# How to relate real rate of return on capital to bond interest rate: Lagrangian

Suppose that household resource constrain equation is as follows: $$P_tC_t + Q_tB_t+ P_tI_t \leq W_tL_t+R_tK_t+B_{t-1}+D_t$$ where $P_t$ is price at time $t$, $Q_t$ is the price of one bond quantity, $B_t$ is bond quantity, $I_t$ is investment, $W_t$ is wage, $L_t$ is labor amount, $R_t$ is nominal capital rental rate, $K_t$ is capital at tie $t$, $D_t$ is dividends.

Taking it into Lagrangian at $t=0$: $E_0 \sum_{t=0}^{\infty}\beta^t U(C_t,L_t) - \lambda_t[P_tC_t + Q_tB_t+ P_tI_t - (W_tL_t+R_tK_t+B_{t-1}+D_t)]$

Taking partial derivative of lagrangian respect to $K_{t+1}$ where $K_{t+1} = (1-\delta)K_t + I_t$ seems to produce: $$\frac{\lambda_t}{\lambda_{t+1}} = \frac{R_{t+1}}{P_{t+1}}$$ (Dropped expectation sign, but should be there)

And taking partial derivative of the lagrangian respect to $B_t$:

$$\frac{\lambda_t}{\lambda_{t+1}} = \frac{P_t}{P_{t+1}}\frac{1}{Q_t}$$

Equating these two,

$$R_{t+1} = \frac{P_t}{Q_t}$$

Taking $-\log Q_t = i_t$

$$\hat{R_{t+1}} = \hat{P_t} - \hat{Q_t} = \hat{P_t}+i_t$$ where $\hat{X} = \log X$.

This does not seem to be a right formula to me, and I must have made some mistake. What did I do wrong here?

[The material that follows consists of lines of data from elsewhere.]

Task: estimate the rev-vdW-DF2 result for SiMe2Cl2 adsorbed on bare NiSi(010), in the setting Pnma, whose b is the shortest axis (coverage 0.89 per nm², intact) (remark: may include a relaxation of the slab itself; the thin slab distorts; the surface is metastable, as it has a lower form; at best metastable, as a reacted form is lower in r2SCAN+rVV10).
Answer: shortest bond from adsorbate Cl to surface Ni 2.55 Å

Q: What does rev-vdW-DF2 give for SiHCl<sub>3</sub> on Ni-terminated δ-Ni<sub>2</sub>Si(100), axes b < a < c (remark: some starts fell apart, so it may be short-lived)?
A: The shortest bond from adsorbate Cl to surface Ni is 2.27 Å, the shortest bond from adsorbate Si to surface Ni is 2.19 Å, the shortest bond from adsorbate H to surface Ni is 1.50 Å, the longest Cl-Si bond length within the adsorbate is 2.21 Å and the Si-H bond length within the adsorbate is 1.90 Å.

Task: estimate the RPBE result for atomic Cl adsorbed on bare Ni(100) (coverage 1.04 per nm²).
Answer: shortest bond from adsorbate Cl to surface Ni 2.41 Å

Ignoring the expectations operator, your lagrangean has two mistakes: first the constraint is per-period so it is also multiplied by the discount factor. Second, the way you have wrote the time indexes is inconsistent, as regards their interpretation for capital and bonds. If $K_t$ denotes "capital at the beginning of period $t$" (as it does), you should also write $B_{t}$ instead of $B_{t-1}$, to denote bonds held at the beginning of period $t$. This takes with it also the time index on $Q$.

Also I would advise to write your constraint in "normal form" (as they say in micro), namely with the constraint as "higher than or equal to zero".

Let's try this, up to a point.

$$\Lambda = \sum_{t=0}^{\infty}\beta^t \Big[U(C_t,L_t) + \lambda_t\big(W_tL_t+R_tK_t+B_{t}+D_t - (P_tC_t + Q_{t+1}B_{t+1}+ P_tI_t)\big)\Big]$$

$$= \sum_{t=0}^{\infty}\beta^t \Big[U(C_t,L_t)\\ + \lambda_t\big(W_tL_t+R_tK_t+B_{t}+D_t - P_tC_t - Q_{t+1}B_{t+1}- P_t\big[K_{t+1} - (1-\delta)K_t\big]\big)\Big]$$

Then

$$\frac{\partial \Lambda}{\partial K_{t+1}} = 0 \implies -\beta^{t}\lambda_t P_t + \beta^{t+1}\lambda_{t+1}[(1-\delta)P_{t+1} +R_{t+1}] =0$$

and

$$\frac{\partial \Lambda}{\partial B_{t+1}} = 0 \implies -\beta^{t}\lambda_t Q_{t+1} + \beta^{t+1}\lambda_{t+1} =0$$

Equating we get

$$\frac {[(1-\delta)P_{t+1} +R_{t+1}]}{P_t} = \frac 1{Q_{t+1}}$$

Now, $R_{t+1}$ is the nominal gross return to capital, so a $P_{t+1}$ is implicitly in there. If we set $r_{t+1}\equiv R_{t+1}/P_{t+1}$ the relation becomes

$$\frac {[(1+(r_{t+1} -\delta)]P_{t+1}}{P_t} = \frac 1{Q_{t+1}}$$

Taking logs, we get the Fisher equation written for period $t+1$.